Now, imagine $f$ only weakly depends on some subset of weights $\tilde{\mathbf{w}}$, so when we minimize the loss using, say, a standard L2 loss function, we’re minimizining

$$\textrm{Loss} = \sum_j \left ( y_j - f(x_j; \mathbf{w}) \right )^2$$

with respect to the weights $\mathbf{w}$. Now, if $f$ doesn’t depend on some $w^\star$ then the derivative of the loss with respect to $w^\star$ is zero — whatever we initialized $w^\star$ as is what we’re stuck with.

Now imagine the dependence is very weak, so the derivative of $f$ with respect to $w^\star$ isn’t zero, but it’s quite smaller than the other weights. The minimized error is going to have $w^\star$ be quite small, and though we want it to go towards zero it will do so only very slowly, since the derivative is small and gradient descent won’t follow that derivative very quickly.

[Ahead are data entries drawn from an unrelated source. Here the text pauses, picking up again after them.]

{"compound": "BiZn2VO6", "space_group": "P-1", "method": "Boltzmann equation in the hybrid HSE06", "off-diagonal fraction κOD/κL at 300 K from phonon Boltzmann transport at the HSE06 level [%]": 22.98, "ratio of the largest to the smallest principal lattice thermal conductivity at 300 K calculated with the HSE06 hybrid functional": 1.62, "κL along the lowest-κL direction (HSE06, 300 K) [W/(m·K)]": 1.18, "mean phonon Γ/ω (HSE06, 300 K) [%]": 4.5, "average lattice thermal conductivity at 300 K from the Boltzmann transport equation (HSE06) [W/(m·K)]": 1.61}
{"compound": "ZnTiN2", "space_group": "Pna21", "method": "Boltzmann equation in the hybrid HSE06", "off-diagonal fraction κOD/κL at 300 K from phonon Boltzmann transport at the HSE06 level [%]": 0.92, "highest-to-lowest directional ratio of lattice thermal conductivity κl at 300 K obtained by solving the BTE with HSE06": 1.03, "HSE06 Boltzmann-transport lattice thermal conductivity κl along the poorest-conducting direction at 300 K [W/(m·K)]": 24.58, "average phonon broadening relative to mode frequency at 300 K from the BTE with the HSE06 hybrid functional [%]": 1.21, "HSE06 lattice thermal conductivity κ_lat at 300 K, averaged over x, y and z [W/(m·K)]": 24.9}
{"compound": "CuCdAlTe₃ (copper cadmium aluminum telluride)", "space_group": "#8", "method": "Boltzmann equation in the hybrid HSE06", "off-diagonal fraction κOD/κL at 300 K from phonon Boltzmann transport at the HSE06 level [%]": 1.05, "ratio of the largest to the smallest principal lattice thermal conductivity at 300 K calculated with the HSE06 hybrid functional": 1.22, "κL along the lowest-κL direction (HSE06, 300 K) [W/(m·K)]": 4.76, "mean phonon Γ/ω (HSE06, 300 K) [%]": 1.5, "average lattice thermal conductivity at 300 K from the Boltzmann transport equation (HSE06) [W/(m·K)]": 5.15}
{"compound": "Sr3Ga2O6", "space_group": "I4/mmm", "method": "Boltzmann equation in the hybrid HSE06", "off-diagonal fraction κOD/κL at 300 K from phonon Boltzmann transport at the HSE06 level [%]": 10.74, "highest-to-lowest directional ratio of lattice thermal conductivity κl at 300 K obtained by solving the BTE with HSE06": 1.45, "HSE06 Boltzmann-transport lattice thermal conductivity κl along the poorest-conducting direction at 300 K [W/(m·K)]": 3.88, "average phonon broadening relative to mode frequency at 300 K from the BTE with the HSE06 hybrid functional [%]": 3.32, "average lattice thermal conductivity at 300 K from the Boltzmann transport equation (HSE06) [W/(m·K)]": 5.04, "average lattice thermal conductivity at 300 K for a grain size of 20 nm (HSE06) [W/(m·K)]": 3.01}
{"compound": "ordered MgSe₀.₂S₀.₈", "space_group": "#139", "method": "Boltzmann equation in the hybrid HSE06", "off-diagonal fraction κOD/κL at 300 K from phonon Boltzmann transport at the HSE06 level [%]": 7.00, "highest-to-lowest directional ratio of lattice thermal conductivity κl at 300 K obtained by solving the BTE with HSE06": 1.48, "HSE06 Boltzmann-transport lattice thermal conductivity κl along the poorest-conducting direction at 300 K [W/(m·K)]": 5.34, "average phonon broadening relative to mode frequency at 300 K from the BTE with the HSE06 hybrid functional [%]": 2.40, "HSE06 lattice thermal conductivity κ_lat at 300 K, averaged over x, y and z [W/(m·K)]": 7.03}
{"compound": "Ca2FeAlO5", "space_group": "Ima2", "method": "Boltzmann equation in the hybrid HSE06", "off-diagonal fraction κOD/κL at 300 K from phonon Boltzmann transport at the HSE06 level [%]": 34.55, "average phonon broadening relative to mode frequency at 300 K from the BTE with the HSE06 hybrid functional [%]": 5.26}
{"compound": "SrV₂O₅ (strontium vanadium oxide)", "space_group": "#59", "method": "Boltzmann equation in the hybrid HSE06", "off-diagonal fraction κOD/κL at 300 K from phonon Boltzmann transport at the HSE06 level [%]": 4.14, "average phonon broadening relative to mode frequency at 300 K from the BTE with the HSE06 hybrid functional [%]": 1.67}
{"compound": "Cd₂GeO₄", "space_group": "#74", "method": "Boltzmann equation in the hybrid HSE06", "off-diagonal fraction κOD/κL at 300 K from phonon Boltzmann transport at the HSE06 level [%]": 8.00, "highest-to-lowest directional ratio of lattice thermal conductivity κl at 300 K obtained by solving the BTE with HSE06": 1.23, "HSE06 Boltzmann-transport lattice thermal conductivity κl along the poorest-conducting direction at 300 K [W/(m·K)]": 5.30, "average phonon broadening relative to mode frequency at 300 K from the BTE with the HSE06 hybrid functional [%]": 3.50, "average lattice thermal conductivity at 300 K from the Boltzmann transport equation (HSE06) [W/(m·K)]": 5.89, "average lattice thermal conductivity at 300 K for a grain size of 20 nm (HSE06) [W/(m·K)]": 2.5}
{"compound": "pseudobrookite-type TiAl₂O₅", "method": "Boltzmann equation in the hybrid HSE06", "off-diagonal fraction κOD/κL at 300 K from phonon Boltzmann transport at the HSE06 level [%]": 7.72, "ratio of the largest to the smallest principal lattice thermal conductivity at 300 K calculated with the HSE06 hybrid functional": 1.22, "mean phonon Γ/ω (HSE06, 300 K) [%]": 2.8, "average lattice thermal conductivity at 300 K from the Boltzmann transport equation (HSE06) [W/(m·K)]": 11.43, "measured": "thermal conductivity 2 W/(m K)"}
{"compound": "RbVH₂P₂O₆", "space_group": "#36", "method": "Boltzmann equation in the hybrid HSE06", "off-diagonal fraction κOD/κL at 300 K from phonon Boltzmann transport at the HSE06 level [%]": 18.95, "average phonon broadening relative to mode frequency at 300 K from the BTE with the HSE06 hybrid functional [%]": 4.10}
{"compound": "YSc₂N₃ (yttrium scandium nitride)", "space_group": "#164", "method": "Boltzmann equation in the hybrid HSE06", "off-diagonal fraction κOD/κL at 300 K from phonon Boltzmann transport at the HSE06 level [%]": 2.70, "highest-to-lowest directional ratio of lattice thermal conductivity κl at 300 K obtained by solving the BTE with HSE06": 1.11, "HSE06 Boltzmann-transport lattice thermal conductivity κl along the poorest-conducting direction at 300 K [W/(m·K)]": 15.06, "mean phonon Γ/ω (HSE06, 300 K) [%]": 1.7, "average lattice thermal conductivity at 300 K from the Boltzmann transport equation (HSE06) [W/(m·K)]": 16.20}
{"compound": "BeLi₂SiS₄", "space_group": "#82", "method": "Boltzmann equation in the hybrid HSE06", "off-diagonal fraction κOD/κL at 300 K from phonon Boltzmann transport at the HSE06 level [%]": 0.80, "highest-to-lowest directional ratio of lattice thermal conductivity κl at 300 K obtained by solving the BTE with HSE06": 1.08, "HSE06 Boltzmann-transport lattice thermal conductivity κl along the poorest-conducting direction at 300 K [W/(m·K)]": 15.53, "average phonon broadening relative to mode frequency at 300 K from the BTE with the HSE06 hybrid functional [%]": 0.93, "HSE06 lattice thermal conductivity κ_lat at 300 K, averaged over x, y and z [W/(m·K)]": 16.0}
{"compound": "SnAgON", "space_group": "#26", "method": "Boltzmann equation in the hybrid HSE06", "off-diagonal fraction κOD/κL at 300 K from phonon Boltzmann transport at the HSE06 level [%]": 2.00, "highest-to-lowest directional ratio of lattice thermal conductivity κl at 300 K obtained by solving the BTE with HSE06": 1.78, "HSE06 Boltzmann-transport lattice thermal conductivity κl along the poorest-conducting direction at 300 K [W/(m·K)]": 4.88, "average phonon broadening relative to mode frequency at 300 K from the BTE with the HSE06 hybrid functional [%]": 2.17, "HSE06 lattice thermal conductivity κ_lat at 300 K, averaged over x, y and z [W/(m·K)]": 7.2}
{"compound": "rhombohedral BiAlO3", "space_group": "R3c", "method": "Boltzmann equation in the hybrid HSE06", "off-diagonal fraction κOD/κL at 300 K from phonon Boltzmann transport at the HSE06 level [%]": 13.00, "highest-to-lowest directional ratio of lattice thermal conductivity κl at 300 K obtained by solving the BTE with HSE06": 1.03, "HSE06 Boltzmann-transport lattice thermal conductivity κl along the poorest-conducting direction at 300 K [W/(m·K)]": 4.31, "average phonon broadening relative to mode frequency at 300 K from the BTE with the HSE06 hybrid functional [%]": 4.00, "HSE06 lattice thermal conductivity κ_lat at 300 K, averaged over x, y and z [W/(m·K)]": 4.36}
{"compound": "PbCuF₆ (lead copper fluoride)", "space_group": "#2", "method": "Boltzmann equation in the hybrid HSE06", "off-diagonal fraction κOD/κL at 300 K from phonon Boltzmann transport at the HSE06 level [%]": 11.19, "mean phonon Γ/ω (HSE06, 300 K) [%]": 5.1}
{"compound": "MgB2O4", "space_group": "C2/c", "method": "Boltzmann equation in the hybrid HSE06", "off-diagonal fraction κOD/κL at 300 K from phonon Boltzmann transport at the HSE06 level [%]": 2.64, "highest-to-lowest directional ratio of lattice thermal conductivity κl at 300 K obtained by solving the BTE with HSE06": 2.52, "HSE06 Boltzmann-transport lattice thermal conductivity κl along the poorest-conducting direction at 300 K [W/(m·K)]": 11.32, "average phonon broadening relative to mode frequency at 300 K from the BTE with the HSE06 hybrid functional [%]": 0.95, "HSE06 lattice thermal conductivity κ_lat at 300 K, averaged over x, y and z [W/(m·K)]": 19.3}
{"compound": "Ag2ZrTe3", "space_group": "C2/m", "method": "Boltzmann equation in the hybrid HSE06", "off-diagonal fraction κOD/κL at 300 K from phonon Boltzmann transport at the HSE06 level [%]": 12.53, "highest-to-lowest directional ratio of lattice thermal conductivity κl at 300 K obtained by solving the BTE with HSE06": 1.93, "HSE06 Boltzmann-transport lattice thermal conductivity κl along the poorest-conducting direction at 300 K [W/(m·K)]": 0.59, "average phonon broadening relative to mode frequency at 300 K from the BTE with the HSE06 hybrid functional [%]": 5.12, "HSE06 lattice thermal conductivity κ_lat at 300 K, averaged over x, y and z [W/(m·K)]": 0.90}
{"compound": "LaSnF₇ (lanthanum tin fluoride)", "space_group": "#14", "method": "Boltzmann equation in the hybrid HSE06", "off-diagonal fraction κOD/κL at 300 K from phonon Boltzmann transport at the HSE06 level [%]": 23.21, "highest-to-lowest directional ratio of lattice thermal conductivity κl at 300 K obtained by solving the BTE with HSE06": 1.17, "HSE06 Boltzmann-transport lattice thermal conductivity κl along the poorest-conducting direction at 300 K [W/(m·K)]": 1.61, "average phonon broadening relative to mode frequency at 300 K from the BTE with the HSE06 hybrid functional [%]": 3.58, "HSE06 lattice thermal conductivity κ_lat at 300 K, averaged over x, y and z [W/(m·K)]": 1.78}
{"compound": "SnMg₂GeN₄", "space_group": "#31", "method": "Boltzmann equation in the hybrid HSE06", "off-diagonal fraction κOD/κL at 300 K from phonon Boltzmann transport at the HSE06 level [%]": 0.33, "highest-to-lowest directional ratio of lattice thermal conductivity κl at 300 K obtained by solving the BTE with HSE06": 1.40, "HSE06 Boltzmann-transport lattice thermal conductivity κl along the poorest-conducting direction at 300 K [W/(m·K)]": 43.55, "average phonon broadening relative to mode frequency at 300 K from the BTE with the HSE06 hybrid functional [%]": 0.39, "average lattice thermal conductivity at 300 K from the Boltzmann transport equation (HSE06) [W/(m·K)]": 53.48, "average lattice thermal conductivity at 300 K for a grain size of 20 nm (HSE06) [W/(m·K)]": 7.37}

Now what happens if we add an L2 regularization for $w^\star$? The loss function looks like this:

$$\textrm{Loss} = \sum_j \left ( y_j - f(x_j; \mathbf{w}) \right )^2 + \lambda w^\star{}^2$$

If there is absolutely no dependence of the output on the weight, then the additional L2 regularization term will take $w^\star$ to zero as quickly as gradient descent can find the zero of $(w^\star)^2$ from the initialized value. If the dependence is weak, it will try to make the weight as small as possible without increasing the error.

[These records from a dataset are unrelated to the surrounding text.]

Calculated properties

| formula | symmetry | method | result |
|---|---|---|---|
| TlPt$_{5}$As | P4/mmm | r²SCAN | elongation of the Wulff shape 1; degree of flatness of the equilibrium particle shape 1.05; Wulff-averaged surface energy 1.19 J/m2; formation energy of a 5-nanometer particle -0.019 eV per atom; degree of sphericity of the equilibrium crystal habit 0.96 |
| Fe13Ge2 | P-1 | r²SCAN | elongation of the Wulff shape 1.03; degree of flatness of the equilibrium particle shape 1.06; percentage of total facet area from the dominant form in the equilibrium morphology 14 %; Wulff-averaged surface energy 2.18 J/m2; formation energy of a 5-nanometer particle 0.159 eV per atom; degree of sphericity of the equilibrium crystal habit 0.96 |
| mu-Nb6Fe7 | R-3m | r²SCAN | elongation of the Wulff shape 1; degree of flatness of the equilibrium particle shape 1; percentage of total facet area from the dominant form in the equilibrium morphology 29 %; Wulff-averaged surface energy 2.67 J/m2; formation energy of a 5-nanometer particle 0.263 eV per atom; degree of sphericity of the equilibrium crystal habit 0.98 |
| Th$_{2}$CH$_{2}$ | P-3m1 | r²SCAN | elongation of the Wulff shape 1; degree of flatness of the equilibrium particle shape 1.57; percentage of total facet area from the dominant form in the equilibrium morphology 60 %; Wulff-averaged surface energy 1.09 J/m2; formation energy of a 5-nanometer particle -0.482 eV per atom; degree of sphericity of the equilibrium crystal habit 0.85 |
| Sb$_{2}$Se | P-3m1 | r2SCAN+D4 | elongation of the Wulff shape 1; degree of flatness of the equilibrium particle shape 2.34; percentage of total facet area from the dominant form in the equilibrium morphology 55 %; Wulff-averaged surface energy 0.29 J/m2; formation energy of a 5-nanometer particle -0.054 eV per atom; degree of sphericity of the equilibrium crystal habit 0.78 |
| Zr$_{4}$C$_{3}$N | R-3m | r²SCAN | elongation of the Wulff shape 1; degree of flatness of the equilibrium particle shape 1; percentage of total facet area from the dominant form in the equilibrium morphology 99 %; Wulff-averaged surface energy 1.657 J/m2; formation energy of a 5-nanometer particle -1.080 eV per atom; degree of sphericity of the equilibrium crystal habit 0.81 |
| HfZrTi2P2 | I4mm | r²SCAN | elongation of the Wulff shape 1.12; degree of flatness of the equilibrium particle shape 1; percentage of total facet area from the dominant form in the equilibrium morphology 48 %; Wulff-averaged surface energy 2.07 J/m2; formation energy of a 5-nanometer particle -0.976 eV per atom; degree of sphericity of the equilibrium crystal habit 0.95 |
| Mn8Ge | Fmmm | r²SCAN | elongation of the Wulff shape 1; degree of flatness of the equilibrium particle shape 1.049; percentage of total facet area from the dominant form in the equilibrium morphology 23 %; Wulff-averaged surface energy 1.52 J/m2; formation energy of a 5-nanometer particle 0.130 eV per atom; degree of sphericity of the equilibrium crystal habit 0.96 |
| TiPd6Bi | P4/mmm | r2SCAN+rVV10 | elongation of the Wulff shape 1; degree of flatness of the equilibrium particle shape 1.23; percentage of total facet area from the dominant form in the equilibrium morphology 42 %; Wulff-averaged surface energy 1.636 J/m2; formation energy of a 5-nanometer particle -0.242 eV per atom; degree of sphericity of the equilibrium crystal habit 0.94 |
| HfZn | Pm-3m | r²SCAN | elongation of the Wulff shape 1; degree of flatness of the equilibrium particle shape 1; percentage of total facet area from the dominant form in the equilibrium morphology 40 %; Wulff-averaged surface energy 2.03 J/m2; formation energy of a 5-nanometer particle 0.039 eV per atom; degree of sphericity of the equilibrium crystal habit 0.98 |
| Tl3TaSe4 | I-43m | r2SCAN+rVV10 | elongation of the Wulff shape 1; degree of flatness of the equilibrium particle shape 1; percentage of total facet area from the dominant form in the equilibrium morphology 90 %; Wulff-averaged surface energy 0.259 J/m2; formation energy of a 5-nanometer particle -0.612 eV per atom; degree of sphericity of the equilibrium crystal habit 0.93 |
| AlEu$_{2}$Li | P4/mmm | r2SCAN+rVV10 | elongation of the Wulff shape 1; degree of flatness of the equilibrium particle shape 1.28; percentage of total facet area from the dominant form in the equilibrium morphology 26 %; Wulff-averaged surface energy 0.75 J/m2; formation energy of a 5-nanometer particle 0.031 eV per atom; degree of sphericity of the equilibrium crystal habit 0.93 |
| Sc2InSe4 | Cmcm | r2SCAN+rVV10 | elongation of the Wulff shape 1.08; degree of flatness of the equilibrium particle shape 1.168; Wulff-averaged surface energy 0.55 J/m2; formation energy of a 5-nanometer particle -1.398 eV per atom; degree of sphericity of the equilibrium crystal habit 0.92 |
| Co$_{5}$Fe | Cmmm | r²SCAN | elongation of the Wulff shape 1.08; degree of flatness of the equilibrium particle shape 1.002; percentage of total facet area from the dominant form in the equilibrium morphology 36 %; Wulff-averaged surface energy 2.61 J/m2; formation energy of a 5-nanometer particle 0.210 eV per atom; degree of sphericity of the equilibrium crystal habit 0.96 |
| Co$_{2}$Fe$_{7}$ | P-3m1 | r²SCAN | elongation of the Wulff shape 1.02; degree of flatness of the equilibrium particle shape 1; Wulff-averaged surface energy 2.69 J/m2; formation energy of a 5-nanometer particle 0.130 eV per atom; degree of sphericity of the equilibrium crystal habit 0.97 |
| hexagonal Laves phase zirconium dialuminide | - | r²SCAN | elongation of the Wulff shape 1.02; degree of flatness of the equilibrium particle shape 1; percentage of total facet area from the dominant form in the equilibrium morphology 26 %; Wulff-averaged surface energy 1.77 J/m2; formation energy of a 5-nanometer particle -0.368 eV per atom; degree of sphericity of the equilibrium crystal habit 0.98 |
| ZrSeS | P3m1 | r2SCAN+D4 | elongation of the Wulff shape 1; formation energy of a 5-nanometer particle -1.609 eV per atom |
| Y5Pt3 | P63/mcm | r2SCAN+rVV10 | elongation of the Wulff shape 1; degree of flatness of the equilibrium particle shape 1.24; percentage of total facet area from the dominant form in the equilibrium morphology 29 %; Wulff-averaged surface energy 1.278 J/m2; formation energy of a 5-nanometer particle -0.794 eV per atom; degree of sphericity of the equilibrium crystal habit 0.97 |
| cubic BaFeO3 | Pm-3m | r²SCAN | elongation of the Wulff shape 1; degree of flatness of the equilibrium particle shape 1; percentage of total facet area from the dominant form in the equilibrium morphology 99 %; Wulff-averaged surface energy 0.656 J/m2; formation energy of a 5-nanometer particle -2.132 eV per atom; degree of sphericity of the equilibrium crystal habit 0.95 |
| Fe$_{6}$Ge$_{5}$ | C2/m | r²SCAN | elongation of the Wulff shape 1.12; degree of flatness of the equilibrium particle shape 1.076; percentage of total facet area from the dominant form in the equilibrium morphology 25 %; Wulff-averaged surface energy 1.23 J/m2; formation energy of a 5-nanometer particle 0.177 eV per atom; degree of sphericity of the equilibrium crystal habit 0.94 |
| Tb2Pt3Ge5 | Cmc21 | r2SCAN+rVV10 | elongation of the Wulff shape 1.02; degree of flatness of the equilibrium particle shape 1.099; Wulff-averaged surface energy 1.24 J/m2; formation energy of a 5-nanometer particle -0.664 eV per atom |
| BiY$_{3}$O$_{6}$ | R-3 | r²SCAN | elongation of the Wulff shape 1.02; degree of flatness of the equilibrium particle shape 1; Wulff-averaged surface energy 0.94 J/m2; formation energy of a 5-nanometer particle -3.029 eV per atom; degree of sphericity of the equilibrium crystal habit 0.94 |
| Th4GeSe3 | I4/mmm | r²SCAN | elongation of the Wulff shape 1.1; degree of flatness of the equilibrium particle shape 1; percentage of total facet area from the dominant form in the equilibrium morphology 68 %; Wulff-averaged surface energy 0.76 J/m2; formation energy of a 5-nanometer particle -1.378 eV per atom; area fraction of {001} facets in the Wulff shape 31.1 % |
| La$_{3}$SbO | Pm-3m | r2SCAN+rVV10 | elongation of the Wulff shape 1; degree of flatness of the equilibrium particle shape 1; percentage of total facet area from the dominant form in the equilibrium morphology 31 %; Wulff-averaged surface energy 0.943 J/m2; formation energy of a 5-nanometer particle -1.619 eV per atom; degree of sphericity of the equilibrium crystal habit 0.96 |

Essentially, L2 regularization makes the training want to default to a model with no weights whatsoever, and the need to predict accurately competes with the L2 regularization term, dragging the terms as small as possible and trying to make $f$ a sort of null model. In this way, if there’s no relationship whatsoever between $x$ and $y$, $f$ will quickly become a null model instead of having the training chase any random correlations in the noise.

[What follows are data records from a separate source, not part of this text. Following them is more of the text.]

First-principles data

At the r²SCAN+rVV10 with independent particles and HSE06's gap, where absorption reaches 1 per μm level, SnTe in Cmc21 (remark: by direct transitions alone, 0.52 eV above the indirect gap) shows a photon energy at which the absorption coefficient reaches 1 μm⁻¹ of 1.06 eV.
According to r²SCAN+rVV10 with independent particles and r²SCAN+rVV10's gap, where absorption reaches 1 per μm, RaGe2Br6 in R32 has a photon energy at which the absorption coefficient reaches 1 μm⁻¹ of 1.07 eV.
At the r²SCAN with independent particles and HSE06's gap, where absorption reaches 1 per μm level, Ba3MgTe2F4 in I-4m2, No. 119 (remark: 0.74 eV above the gap) shows a photon energy at which the absorption coefficient reaches 1 μm⁻¹ of 3.96 eV.
According to r²SCAN+rVV10 with independent particles and HSE06's gap, where absorption reaches 1 per μm, Sr2CuSbI2 in R3m, No. 160 (remark: by direct transitions alone, 0.58 eV above the indirect gap) has a photon energy at which the absorption coefficient reaches 1 μm⁻¹ of 2.04 eV.
At the an independent-particle absorption spectrum (r²SCAN, shifted to HSE06's gap) level, Rb2K2BeAs2 in R-3m, No. 166 (remark: by direct transitions alone, 0.85 eV above the indirect gap) shows a photon energy at which the absorption coefficient reaches 1 μm⁻¹ of 2.35 eV.
At the an independent-particle absorption spectrum (r²SCAN+rVV10, shifted to HSE06's gap) level, LiAgMgI4 in I-4, No. 82 shows a photon energy at which the absorption coefficient reaches 1 μm⁻¹ of 4.14 eV, a high-frequency dielectric constant ε_∞ in the independent-particle approximation of 3.81, an Abbe number (ν_d) of 22.5, a difference in optical absorption threshold between polarizations of 0.08 eV and a computed optical absorption edge minus bandgap of 0.04 eV.
At the r²SCAN+rVV10 with independent particles and HSE06's gap, where absorption reaches 1 per μm level, Cs3Sb2Br9 in P-3m1 shows a photon energy at which the absorption coefficient reaches 1 μm⁻¹ of 2.42 eV.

First-principles data

formula & symmetry & system & theory & remark & surface energy σ [J/m2] \\
\hline
triclinic CuK$_5$O$_4$ (0 0 1) surface & #2 & - & r2SCAN+U & - & 0.22 \\
NiNb2O6 & P21/c & (11-1) surface & r2SCAN+U & - & 1.04 \\
triclinic Cs$_2$HfLiNaO$_4$ (1 0 $\bar{1}$) surface & #2 & - & r2SCAN & - & 0.34 \\
orthorhombic Ca$_2$Pb (2 1 0) surface & #62 & - & r2SCAN & - & 0.70 \\
monoclinic Ge$_5$O$_{12}$Pb (1 1 0) surface & #3 & - & r2SCAN & - & 1.20 \\
epsilon-MoO$_3$ (0 0 1) surface & - & - & r2SCAN+D4 & - & 0.17 \\
K2PrSbS4 & C2, #5 & (001) surface plane & r2SCAN & may be polar & 0.65 \\
(SF3)(BF4) & I222 & (310) surface & r2SCAN+rVV10 & - & 0.06 \\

So why not use L1 regularization? Well, what’s the derivative of $|w^\star|$? It’s $-1$ for $w^\star < 0$, $0$ for $w^\star = 0$, and $1$ for $w^\star > 0$. So what happens when we get close to the origin? Well, if we’re inside of $|w^\star| = \epsilon < \lambda$, then $w^\star$ will just oscillate between $\epsilon$ and $\epsilon - \lambda$ (or vice versa, depending on the sign of $\epsilon$) — try it! — and we never converge $w^\star$ to the zero value it so desperately wants.

And that’s why you should use L2 regularization — it makes the default model completely null regardless of the initialized weights, and fights with the prediction errors to make the model as null as possible.